DEV Community

Discussion on: Calculating a Moving Average on Streaming Data

Collapse
 
mortoray profile image
edA‑qa mort‑ora‑y

I'm not sure if this corrects the floating point precision problem or swaps it out for a new one.

When N gets large, the original equation suffers from having a large accumulated value, thus running the risk of added samples not preserving their full precision -- in the worst case they become 0.

But, in the online approach, you're dividing each sample by N and adding to the current average. This has the same problem that as N grows the value of individual samples decreases, running the risk of not being significant compared to the current running average.

Collapse
 
nestedsoftware profile image
Nested Software • Edited

That's an excellent point!

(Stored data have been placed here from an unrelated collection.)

polar orthorhombic (Pca21) HfO2 with Sn on 6.25% of the cation sites, (111) film at +2% biaxial strain, one quasi-random Hf30Sn2O64 cell, single domain, axis 1 the long one and 3 along the polarization as counted from fluorite / r2SCAN+rVV10 (remark: not checked against measurements) / piezoelectric constant e33 -1.96 C/m² / piezoelectric constant e31 -3.41 C/m² / piezoelectric constant e32 -2.01 C/m² / piezoelectric constant e15 -0.56 C/m² / piezoelectric constant e24 0.49 C/m²
wurtzite Al0.83Sc0.17N alloyed with Lu at 8.33% of the cation sites, no applied stress, one SQS realization with cell contents Al36Sc8Lu4N48, uniformly poled (one domain) / DFT (LDA) (remark: not checked against measurements) / piezoelectric constant e33 2.39 C/m² / piezoelectric constant e31 -0.78 C/m² / piezoelectric constant e15 -0.30 C/m² / piezoelectric constant e31,f of a clamped film -2.16 C/m²
Pca2₁ HfO2 with 3.12% Ba on cation sites, compensated by vacancies on 1.56% of O sites, single-domain (001) epitaxial film at -1% in-plane biaxial strain, single Hf31BaO63 SQS, 1 ∥ long axis, 3 ∥ polarization defined relative to the fluorite phase / r2SCAN+rVV10 (remark: not checked against measurements) / piezoelectric constant e33 -1.15 C/m² / piezoelectric constant e31 -1.19 C/m² / piezoelectric constant e32 -1.58 C/m² / piezoelectric constant e15 -0.14 C/m² / piezoelectric constant e24 0.62 C/m²
polar orthorhombic (Pca21) Hf0.5Zr0.5O2 with Ge on 3.12% of the cation sites and uncompensated vacancies on 1.56% of the O sites, stress-free, one quasi-random Zr16Hf15GeO63 cell, single domain, axis 1 the long one and 3 along the polarization as counted from fluorite / hybrid DFT (HSE06) (remark: not checked against measurements) / piezoelectric constant e33 -1.36 C/m² / piezoelectric constant e31 -1.86 C/m² / piezoelectric constant e32 -1.59 C/m² / piezoelectric constant e15 -0.39 C/m² / piezoelectric constant e24 0.58 C/m²
wurtzite AlN alloyed with La at 16.7% of the cation sites, (0001) layer biaxially strained by -2%, one quasi-random Al40La8N48 structure, one polar domain / DFT (r2SCAN) (remark: not checked against measurements) / piezoelectric constant e33 0.82 C/m² / piezoelectric constant e31 -0.68 C/m² / piezoelectric constant e15 -0.68 C/m² / piezoelectric constant e31,f of a clamped film -0.95 C/m²
Sr-Hf co-doped wurtzite GaN with 4.17% Sr and 4.17% Hf on the cation sites, no applied stress, one SQS realization with cell contents Ga44Sr2Hf2N48, uniformly poled (one domain) / r2SCAN+rVV10 (remark: not checked against measurements) / piezoelectric constant e33 0.96 C/m² / piezoelectric constant e31 -0.44 C/m² / piezoelectric constant e15 -0.32 C/m² / piezoelectric constant e31,f of a clamped film -0.74 C/m²
Ga,Nb-codoped polar orthorhombic HfO2 (Pca2₁) with 12.5% Ga and 12.5% Nb on the cation sites, stress-free, one Hf24Ga4Nb4O64 SQS, monodomain, 1 = long axis, 3 = polarization direction with fluorite as the nonpolar reference / DFT (r2SCAN) (remark: not checked against measurements; functionals disagree widely) / piezoelectric constant e33 -2.84 C/m²
Y,Ta-codoped polar orthorhombic ZrO2 (Pca2₁) with 12.5% Y and 12.5% Ta on the cation sites, stress-free, one Zr24Y4Ta4O64 SQS, monodomain, 1 = long axis, 3 = polarization direction with fluorite as the nonpolar reference / r2SCAN+rVV10 (remark: not checked against measurements) / piezoelectric constant e33 -1.89 C/m² / piezoelectric constant e31 -2.01 C/m² / piezoelectric constant e32 -1.92 C/m² / piezoelectric constant e15 -0.29 C/m² / piezoelectric constant e24 0.76 C/m²
wurtzite Al0.75Sc0.25N alloyed with B at 8.33% of the cation sites, (0001) layer biaxially strained by -2%, one quasi-random Al32Sc12B4N48 structure, one polar domain / DFT (LDA) (remark: not checked against measurements) / piezoelectric constant e33 1.96 C/m² / piezoelectric constant e31 -0.63 C/m² / piezoelectric constant e15 -0.43 C/m² / piezoelectric constant e31,f of a clamped film -1.54 C/m²
Ca-Si co-doped wurtzite AlN with 8.33% Ca and 8.33% Si on the cation sites, (0001) layer biaxially strained by 0%, one quasi-random Al40Ca4Si4N48 structure, one polar domain / DFT (LDA) (remark: not checked against measurements) / piezoelectric constant e33 1.67 C/m² / piezoelectric constant e31 -0.59 C/m² / piezoelectric constant e15 -0.42 C/m² / piezoelectric constant e31,f of a clamped film -1.19 C/m²
wurtzite GaN with B on 16.7% of the cation sites, (0001) film at +1% biaxial strain, one quasi-random Ga40B8N48 cell, single domain / DFT (LDA) (remark: not checked against measurements; linear only in small strains; functionals disagree widely) / piezoelectric constant e33 0.50 C/m²
wurtzite GaN alloyed with Sc at 16.7% of the cation sites, (0001) layer biaxially strained by -3%, one quasi-random Ga40Sc8N48 structure, one polar domain / DFT (PBEsol) (remark: not checked against measurements) / piezoelectric constant e33 0.52 C/m² / piezoelectric constant e31 -0.66 C/m² / piezoelectric constant e15 -0.46 C/m² / piezoelectric constant e31,f of a clamped film -0.84 C/m²
Pca2₁ ZrO2 with 6.25% Y on cation sites, compensated by vacancies on 1.56% of O sites, single-domain (111) epitaxial film at -1% in-plane biaxial strain, single Zr30Y2O63 SQS, 1 ∥ long axis, 3 ∥ polarization defined relative to the fluorite phase / DFT (r2SCAN) (remark: not checked against measurements) / piezoelectric constant e33 -1.40 C/m² / piezoelectric constant e31 -1.18 C/m² / piezoelectric constant e32 -1.73 C/m² / piezoelectric constant e15 -0.16 C/m² / piezoelectric constant e24 0.74 C/m²
wurtzite ZnO with Ca on 25% of the cation sites, (0001) film at 0% biaxial strain, one quasi-random Zn36Ca12O48 cell, single domain / r2SCAN+rVV10 (remark: not checked against measurements) / piezoelectric constant e33 1.82 C/m² / piezoelectric constant e31 -0.64 C/m² / piezoelectric constant e15 -0.45 C/m² / piezoelectric constant e31,f of a clamped film -2.01 C/m²
Sc,Nb-codoped polar orthorhombic HfO2 (Pca2₁) with 12.5% Sc and 12.5% Nb on the cation sites, stress-free, one Hf24Sc4Nb4O64 SQS, monodomain, 1 = long axis, 3 = polarization direction with fluorite as the nonpolar reference / DFT (LDA) (remark: not checked against measurements) / piezoelectric constant e33 -1.46 C/m² / piezoelectric constant e31 -1.54 C/m² / piezoelectric constant e32 -1.50 C/m² / piezoelectric constant e15 -0.25 C/m² / piezoelectric constant e24 0.74 C/m²
Hf-doped wurtzite ZnO with Hf on 2.08% of cation sites and charge-compensating vacancies on 2.08% of cation sites, no applied stress, one SQS realization with cell contents Zn46HfO48, uniformly poled (one domain) / r2SCAN+rVV10 (remark: not checked against measurements) / piezoelectric constant e33 1.58 C/m² / piezoelectric constant e31 -0.57 C/m² / piezoelectric constant e15 -0.49 C/m² / piezoelectric constant e31,f of a clamped film -1.49 C/m²
B-Lu co-doped wurtzite AlN with 8.33% B and 8.33% Lu on the cation sites, no applied stress, one SQS realization with cell contents Al40B4Lu4N48, uniformly poled (one domain) / hybrid DFT (HSE06) (remark: not checked against measurements) / piezoelectric constant e33 1.62 C/m² / piezoelectric constant e31 -0.53 C/m² / piezoelectric constant e15 -0.30 C/m² / piezoelectric constant e31,f of a clamped film -1.12 C/m²
Al- and F-doped o-HfO2 (Pca2₁), Al on 12.5% of cation sites and F on 6.25% of anion sites, stress-free, one Hf28Al4O60F4 SQS, monodomain, 1 = long axis, 3 = polarization direction with fluorite as the nonpolar reference / DFT (r2SCAN) (remark: not checked against measurements; a more distorted form of the stress-free polar phase is lower) / piezoelectric constant e33 -1.90 C/m² / piezoelectric constant e31 -3.57 C/m² / piezoelectric constant e32 -1.91 C/m² / piezoelectric constant e15 -0.73 C/m² / piezoelectric constant e24 0.39 C/m²
Ga-La co-doped wurtzite AlN with 16.7% Ga and 16.7% La on the cation sites, no applied stress, one SQS realization with cell contents Al32Ga8La8N48, uniformly poled (one domain) / DFT (PBEsol) (remark: not checked against measurements) / piezoelectric constant e33 1.24 C/m² / piezoelectric constant e31 -0.58 C/m² / piezoelectric constant e15 -0.54 C/m² / piezoelectric constant e31,f of a clamped film -1.01 C/m²
non-centrosymmetric orthorhombic HfO2 (Pca2_1) with a cation-site Y fraction of 12.5%, a compensating O-site vacancy fraction of 3.12% and the dopants filling neighbouring cation sheets one at a time perpendicular to the a direction, zero external stress, Hf28Y4O62 periodic cell, one domain, index 1 for the long axis and 3 for the polar axis, pointing along P relative to fluorite / hybrid DFT (HSE06) (remark: not checked against measurements) / piezoelectric constant e33 -0.90 C/m² / piezoelectric constant e31 -0.75 C/m² / piezoelectric constant e32 -1.13 C/m² / piezoelectric constant e15 -0.06 C/m² / piezoelectric constant e24 0.68 C/m²
wurtzite ZnO alloyed with Sr at 8.33% of the cation sites, no applied stress, one SQS realization with cell contents Zn44Sr4O48, uniformly poled (one domain) / DFT (LDA) (remark: not checked against measurements) / piezoelectric constant e33 1.36 C/m² / piezoelectric constant e31 -0.65 C/m² / piezoelectric constant e15 -0.51 C/m² / piezoelectric constant e31,f of a clamped film -1.43 C/m²
wurtzite GaN with Sc on 33.3% of the cation sites, (0001) film at +3% biaxial strain, one quasi-random Ga32Sc16N48 cell, single domain / DFT (LDA) (remark: not checked against measurements) / piezoelectric constant e33 3.03 C/m² / piezoelectric constant e31 -0.46 C/m² / piezoelectric constant e15 -0.13 C/m² / piezoelectric constant e31,f of a clamped film -2.59 C/m²
wurtzite GaN alloyed with Sc at 66.7% of the cation sites, no applied stress, one SQS realization with cell contents Sc32Ga16N48, uniformly poled (one domain) / DFT (r2SCAN) (remark: not checked against measurements) / piezoelectric constant e33 5.10 C/m² / piezoelectric constant e31 -0.89 C/m² / piezoelectric constant e15 -0.03 C/m² / piezoelectric constant e31,f of a clamped film -5.17 C/m²
Ti-doped wurtzite ZnO with Ti on 4.17% of cation sites and charge-compensating vacancies on 4.17% of cation sites, no applied stress, one SQS realization with cell contents Zn44Ti2O48, uniformly poled (one domain) / DFT (r2SCAN) (remark: not checked against measurements) / piezoelectric constant e33 1.30 C/m² / piezoelectric constant e31 -0.61 C/m² / piezoelectric constant e15 -0.44 C/m² / piezoelectric constant e31,f of a clamped film -1.28 C/m²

It does seem as though the average will basically stop changing once n gets high enough. Off the top of my head, it seems that one could calculate the average over a window of the most recent m values rather than the total n of all the values received so far. Maybe there's a better solution than that one though. What do you think?

Collapse
 
mortoray profile image
edA‑qa mort‑ora‑y

Yes, a windowed solution will work. It depends on the needs of the software. I've use the solution you've provided many times without problem, where accuracy wasn't vitally important.

Creating higher precision solutions can be challenging. An alternative, if speed isn't a big issue (which it usually isn't), is to use high precision number library, like libGmp, and use something like 1024bit floating point numbers. It's what I use for constants in the Leaf compiler.